# Mathematical interpretation of why Gradient descent works

For minimizing a differentiable multivariable function $f(\mathbf x)$ with initial value of $\mathbf x_0$, the fastest decreasing would be the direction of negative gradient of $f(x)$ since its gradient points to fastest ascending direction. The updating rule

$$$\mathbf x_{t+1} = \mathbf x_t - \eta\nabla f(\mathbf x_t), t=1,2~\cdots$$$

with sufficiently small $\eta$ leads to $f(\mathbf x_{t+1})<f(\mathbf x_t)$. The scalar constant $\eta$ is the step size determining how far the updating moves in the negative gradient direction, which is usually called learning rate in machine learning model training.

### But, why $\eta$ has to be small?

To gain the mathematical interpretation, assume the general context of

$$$\min_{\mathbf x}f(\mathbf x), \mathbf x\in \mathcal R^m$$$

with initial condition $\mathbf x=\mathbf x_0$.

The goal of first updating is to find $\mathbf x_1=\mathbf x_0+\Delta\mathbf x$ such that

$$$f(\mathbf x_1) \le f(\mathbf x_0),$$$

where $\Delta\mathbf x$ is the updating vector.
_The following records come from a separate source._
insulator's edges are medians over 6 cells of the glass alone, which PET-MAD quenched and r²SCAN relaxed. They are from PBE0 with 1/ε∞ of exact exchange, in one snapshot of PET-MAD's zero-point and 300 K vibrations. The channel's edges are HSE06's at r²SCAN's lattice, with the valence edge raised as spin–orbit coupling raises r²SCAN's. The code is our DFT code, but for the channel's lattice and spin–orbit shift and the glass's ε∞, which are VASP's.", "check_against_measurements": {"summary": "This method failed its check, against internal photoemission from one group on 12 channels and photoemission from seven groups on silicon. Between channels, a change in the insulator's conduction edge over the channel's valence edge was 0.68 eV off (root mean square), where 0.5 was allowed and predicting no change gives 0.70. A change of insulator was 0.69 eV off for electrons, against 0.64, and 0.87 for holes, against 0.92. Without silica, both were about twice as far off as predicting no change. Against internal photoemission, the conduction edges of insulators other than silica lay 0.5 eV too low on silicon, on average, and 0.5 eV too high on germanium. Barriers for holes were 0.7 eV too high on average, and Al₂O₃'s and HfO₂'s on silicon 0.9 to 2.3 eV too high. Nine of the alloy channels weren't compared, SiGe among them. The channel's gap, which the barrier for electrons subtracts, is unchecked, as are the density, the permittivity and the bonds.", "properties": {}}, "known_limit": "Where our DFT code holds a lanthanide's 4f shell in the core, it uses pslibrary's PAW files with an added f projector. That projector was set by agreement with VASP, so a repeat in VASP isn't wholly independent.", "caveats": ["The potential feels no long-range field, and it sets where the ions near the interface end up, and so the interface's dipole. Melting eight pairs again in 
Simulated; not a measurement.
{"property": "migration barrier of a dopant or an impurity", "host": "ZnSe", "host_structure": "zinc-blende", "guest": "P", "defect": "interstitial P", "charge": -1, "unpaired_electrons": 0, "choice_of_charge": "A rough first look in r²SCAN tried the charges +3, +1, 0 and −1. This one was taken as the lowest of those over part of the gap. It needn't be the stable one at a given Fermi level.", "definition": "The highest point of the lowest path that was found on which the guest can travel without end in at least one direction, counted from the defect's lowest form (a form is a relaxed local minimum), at a fixed charge and spin. As for diffusion in equilibrium, the path needn't pass through that form, though a guest that starts there has to get out of it first. The guest may take a host atom's site while that atom stays beside it (within 3.3 Å for the lowest form, unless the path has a lower one, and about 4.7 Å on the way, or 0.3 Å more in the larger cell). It leaves out the energy to form the defect, and any trapping at others.", "method": "Plane-wave PAW DFT in our DFT code, on the host's r²SCAN lattice, with the supercell fixed and all atoms free. Forms were relaxed from many starts and joined by climbing-image elastic bands, in r²SCAN at 420 eV, in 64 sites with 2×2×2 k-points. The search then went on from its low forms and hops in 128 sites with one mean-value k-point. In all it took 107 relaxations and 75 bands in r²SCAN. r²SCAN's barrier is from single points on the deciding structures, at 520 eV with 2×2×2 k-points. HSE06's adds to each of those the change from r²SCAN to HSE06 in the 64-site cell, where both relaxed the forms and the bands. HSE06 had no search of its own. The barrier has no spin polarisation. Single points at 420 eV, with the searches' k-points, then tested the lowest form and the highest saddle against r²SCAN's triplet and, if that lay under 2.5 eV above, against a start with opposite spins. Warnings about magnetism can come from those. A charged cell has a uniform background, and no correction, which would nearly cancel in a barrier. There is no zero-point, thermal, spin–orbit or added dispersion term.", "known_errors": "Against measured barriers of interstitials, r²SCAN missed 13 in covalent semiconductors, mostly silicon, by 0.11 eV on average (at worst 0.75 too low); 5 of H, Li and He in TiO₂, SnO₂ and In₂O₃ by 0.42 eV on average (at worst 1.15 too low); and 10 loosely measured ones, most in nitrides, by 0.43 eV on average (at worst 1.15 too low). HSE06 did about as well. None was of a halogen or in HfO₂, ZrO₂ or Al₂O₃, and a measured barrier can include trapping or be along a harder direction. The search can miss a lower form or path. A second one, with other random starts and twice the effort, moved 3 of 97 barriers by over 0.1 eV. VASP, on the same structures, came within 0.02 eV of 18 r²SCAN barriers of closed-shell defects in hosts with a gap, on average, and 0.11 at worst.", "migration_barrier_eV": {"r2SCAN": 0.78, "HSE06": 0.79}, "r2SCAN_barrier_is_for_travel": "in all three dimensions", "directions": {"about": "These are r²SCAN's as relaxed, and those by extent count from form A. Directions and planes are in the conventional cell, and stand for their equivalents, which together may span more dimensions than one path does. All but the lowest had a lighter search, and so are upper bounds.", "r2SCAN_barriers_by_extent_of_travel_eV": {"in all three dimensions": 0.81}}, "path": {"about": "Structures and energies here are r²SCAN's as relaxed, before the final single points, and energies count from form A. A letter stands for all of a form's copies by symmetry, and a hop may be taken either way. Up to five of the lowest forms are listed, with those on the path. Other atoms than those named may lie well off their sites. A hop's end can differ from its form's energy, since with few k-points the copies do, and since nearly alike structures count as one form.", "forms": {"A": {"r2SCAN_energy_eV": 0.0, "is": "P 0.8 Å from a site of Se, with a displaced Se atom 2.2 Å from it. Nearest to the guest are 1 Se at 2.24 Å and 3 Zn at 2.26 to 2.31 Å."}, "B": {"r2SCAN_energy_eV": 0.18, "is": "P 0.8 Å from a site of Se, with a displaced Se atom 2.2 Å from it. Nearest to the guest are 1 Se at 2.23 Å and 3 Zn at 2.28 to 2.33 Å."}, "C": {"r2SCAN_energy_eV": 0.56, "is": "P between the sites. Nearest to the guest are 2 Zn at 2.22 to 2.39 Å and 2 Se at 2.50 to 2.52 Å."}, "D": {"r2SCAN_energy_eV": 0.63, "is": "P on a site of Se, with a displaced Se atom 2.6 Å from it. Nearest to the guest are 4 Zn at 2.29 to 2.46 Å and 1 Se at 2.61 Å."}, "E": {"r2SCAN_energy_eV": 0.81, "is": "P between the sites. Nearest to the guest are 2 Zn at 2.22 to 2.40 Å and 1 Se at 2.30 Å."}}, "hops": [{"hop": 1, "between": ["A", "C"], "largest_moves": "Zn by 1.6 Å, P by 1.4 Å and Se by 1.1 Å", "r2SCAN_energies_along_it_eV": [0.0, 0.1, 0.55, 0.79, 0.74, 0.59, 0.56], "is_the_highest": true}, {"hop": 2, "between": ["A", "A"], "largest_moves": "Se by 1.3 Å and P by 1.2 Å", "r2SCAN_energies_along_it_eV": [0.0, 0.12, 0.42, 0.81, 0.52, 0.23, 0.15]}, {"hop": 3, "between": ["A", "A"], "largest_moves": "Se by 1.9 Å", "r2SCAN_energies_along_it_eV": [0.0, 0.08, 0.19, 0.14, 0.08, 0.07]}], "a_sequence_of_hops_that_repeats": [1, 1, 2, 3], "at_the_highest_saddle": "Nearest to the guest are 3 Zn at 2.25 to 2.54 Å and 1 Se at 2.30 Å."}, "r2SCAN_as_relaxed_by_sites_in_the_supercell_eV": {"64": 0.74, "128": 0.81, "64, for the larger cell's form and saddle": 0.72}, "structures": {"about": "The cells are the host's r²SCAN ones. The atoms are those within 4.5 Å of the guest, in Å from it, as r²SCAN relaxed them. The saddle needn't lie beside the lowest form.", "space_group": "F-43m (216)", "conventional_cell_ang": [[5.666, 0.0, 0.0], [0.0, 5.666, 0.0], [0.0, 0.0, 5.666]], "supercell_ang": [[0.0, 11.332, 11.332], [11.332, 0.0, 11.332], [11.332, 11.332, 0.0]], "lowest_form": ["P 0.00 0.00 0.00", "Se -0.20 -1.58 -1.58", "Zn -1.86 0.91 0.91", "Zn 1.10 1.07 -1.72", "Zn 1.11 -1.72 1.07", "Se -0.38 2.36 2.36", "Se 2.60 2.50 -0.41", "Se 2.60 -0.41 2.50", "Zn -2.27 -2.25 -2.25", "Se -0.38 -3.26 2.33", "Se -0.38 2.33 -3.26", "Zn 1.05 3.78 0.97", "Zn 1.05 0.97 3.78", "Se -3.27 2.34 -0.49", "Se -3.27 -0.49 2.34", "Se 2.45 -0.42 -3.28", "Se 2.45 -3.28 -0.42", "Zn 3.91 0.99 0.99"], "highest_saddle": ["P 0.00 0.00 0.00", "Zn -1.94 1.07 0.42", "Se -0.06 -1.45 -1.78", "Zn 1.33 -1.95 0.53", "Zn 1.04 0.80 -2.18", "Zn -1.10 -1.30 2.32", "Se -0.27 2.40 1.89", "Se 2.77 -0.51 1.93", "Zn 1.24 0.97 3.21", "Se 2.61 2.31 -1.00", "Se -3.30 -0.47 1.76", "Se -0.20 -3.46 1.73", "Zn 1.15 3.71 0.40", "Zn -2.04 -2.23 -2.71", "Se -3.21 2.38 -1.10", "Zn 4.04 0.90 0.40", "Se -0.27 2.22 -3.76", "Se 2.66 -3.38 -1.02"]}, "warnings_in_any_run_including_those_set_aside": {"cutoff_below_recommended": "The cutoff of 420 eV is below the recommended 500 eV.", "lost_moment": "An atom or the cell lost its initial magnetic moment.", "neb_end_point": "The last end point is at least 0.009 eV higher than another geometry on the same side of the energy maximum, so the barrier from this end point is underestimated."}, "run_times": ["a first look at one charge, with several r²SCAN relaxations side by side, in our DFT code (65 atoms): 1,650 s on 16 vCPUs (AMD EPYC).", "a stretch of the search, which is many r²SCAN relaxations and elastic bands, in our DFT code, 7 runs (65 to 129 atoms): 909 to 6,467 s each on 16 vCPUs (AMD EPYC).", "r²SCAN single point, in our DFT code, 2 runs (65 atoms): 67 to 68 s each on 16 vCPUs (AMD EPYC).", "r²SCAN single point, at the higher cutoff and on the finer mesh, in our DFT code, 5 runs (129 atoms): 201 to 295 s each on 16 vCPUs (AMD EPYC).", "relaxations in r²SCAN and then in HSE06, in our DFT code, 2 runs (65 atoms): 283 to 332 s each on 16 vCPUs (AMD EPYC).", "elastic bands in r²SCAN and then in HSE06, with their ends' relaxations, in our DFT code, 3 runs (65 atoms): 1,624 to 2,094 s each on 16 vCPUs (AMD EPYC).", "HSE06 single point, in our DFT code (65 atoms): 275 s on 16 vCPUs (AMD EPYC).", "r²SCAN single points that test a closed shell against spin-polarised states, in our DFT code (129 atoms): 443 s on 16 vCPUs (AMD EPYC).", "r²SCAN and HSE06 single points that test a closed shell against spin-polarised states, in our DFT code, 2 runs (65 atoms): 2,117 to 2,139 s each on 16 vCPUs (AMD EPYC)."]}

"Lu", "Lu", "La", "Y", "La", "Y"], "cell": [[5.778, 0.0, 0.0], [0.0, 5.778, 0.0], [0.0, 0.0, 8.37047]], "positions": [[1.096182, 1.799883, 7.737267], [4.009931, 1.124653, 0.551601], [1.768069, 4.653347, 7.818869], [4.681818, 3.978117, 0.633204], [0.670551, 0.419613, 2.092618], [2.052631, 3.161462, 2.092618], [1.096182, 1.799883, 4.818439], [4.009931, 1.124653, 3.633634], [1.768069, 4.653347, 4.736837], [4.681818, 3.978117, 3.552032], [5.107449, -0.419613, 6.277853], [3.725369, 2.616538, 6.277853], [0.0, 0.0, -0.0], [2.889, 2.889, -0.0], [0.0, 0.0, 4.185235], [2.889, 2.889, 4.185235], [2.955914, -0.280979, 2.092618], [-0.113065, 2.605431, 2.092618], [2.822086, 0.280979, 6.277853], [0.113065, 3.172569, 6.277853]]}}, {"material": "BaHf₀.₅Ti₀.₅O₃", "is_an_ordered_model_of_an_alloy": true, "strains_along_the_cell_vectors_in_the_plane_percent": [0.0, 0.0], "principal_strains_in_the_plane_percent": [0.0, 0.0], "strain_along_the_growth_percent": -0.14, "mean_bonds_A": {"Hf–O": 2.094, "Ti–O": 1.99}, "mean_B_O_B_angles_degrees": {"in the plane": 180.0, "across the plane": 180.0}, "electronic_permittivity_r2scan": 5.04, "share_of_exact_exchange": 0.198, "orbitals_of_the_edges_r2scan": {"valence": {"O 2p": 1.0}, "conduction": {"O 2p": 0.021, "Hf 5d": 0.252, "Ti 3d": 0.725}}, "gap_eV": {"r²SCAN": 2.891, "HSE06": 3.982, "dielectric-dependent hybrid": 4.246, "that hybrid with spin–orbit coupling": 4.217}, "structure_before_relaxing_A": {"symbols": ["O", "O", "O", "O", "O", "O", "O", "O", "O", "O", "O", "O", "Hf", "Ti", "Ti", "Hf", "Ba", "Ba", "Ba", "Ba"], "cell": [[5.778, 0.0, 0.0], [0.0, 5.778, 0.0], [0.0, 0.0, 8.171]], "positions": [[1.30005, 1.58895, -0.204283], [4.18905, 1.30005, 0.204283], [1.58895, 4.47795, -0.204283], [4.47795, 4.18905, 0.204283], [0.288888, 0.0, 2.04275], [2.600112, 2.889, 2.04275], [1.30005, 1.58895, 4.289783], [4.18905, 1.30005, 3.881217], [1.58895, 4.47795, 4.289783], [4.47795, 4.18905, 3.881217], [-0.288888, 0.0, 6.12825], [3.177888, 2.889, 6.12825], [0.0, 0.0, 0.0], [2.889, 2.889, 0.0], [0.0, 0.0, 4.0855], [2.889, 2.889, 4.0855], [2.889, 0.0, 2.04275], [0.0, 2.889, 2.04275], [2.889, 0.0, 6.12825], [0.0, 2.889, 6.12825]]}, "structure_after_relaxing_A": {"symbols": ["O", "O", "O", "O", "O", "O", "O", "O", "O", "O", "O", "O", "Hf", "Ti", "Ti", "Hf", "Ba", "Ba", "Ba", "Ba"], "cell": [[5.778, 0.0, 0.0], [0.0, 5.778, 0.0], [0.000315, 0.0, 8.159659]], "positions": [[1.48122, 1.480787, 8.159056], [4.297213, 1.480911, 0.000576],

First we approximate $f(\mathbf x_1)$ with the first-order Taylor expansion as

$$$f(\mathbf x_1) = f(\mathbf x_0 + \Delta\mathbf x)=f(\mathbf x_0)+\Delta\mathbf x^T\nabla f(\mathbf x_0),$$$

$$$f(\mathbf x_1) - f(\mathbf x_0)=\Delta\mathbf x^T\nabla f(\mathbf x_0).$$$

Now to ensure the semi-negative definite of $f(\mathbf x_1) - f(\mathbf x_0)$, we can simply choose

$$$\Delta\mathbf x = -\eta\nabla f(\mathbf x_0)$$$

and then we have

$$$f(\mathbf x_1) - f(\mathbf x_0)=-\eta\|\nabla f(\mathbf x_0)\|^2 \le 0,$$$

for some scalar constant $\eta$, and $\|\nabla f(\mathbf x_0)\|^2=0$ if and only if $f(\mathbf x_0)$ is already the minimum.

To sum up and generalize to step $t$, the updating rule

$$$\mathbf x_{t+1} = \mathbf x_t - \eta \nabla f(\mathbf x_t)$$$

drives the searching towards the minimum given that the proper value of $\eta$ can ensure that $x_{t+1}$ is close enough to $x_t$ such that first-order approximate is a valid approximate with tolerable error.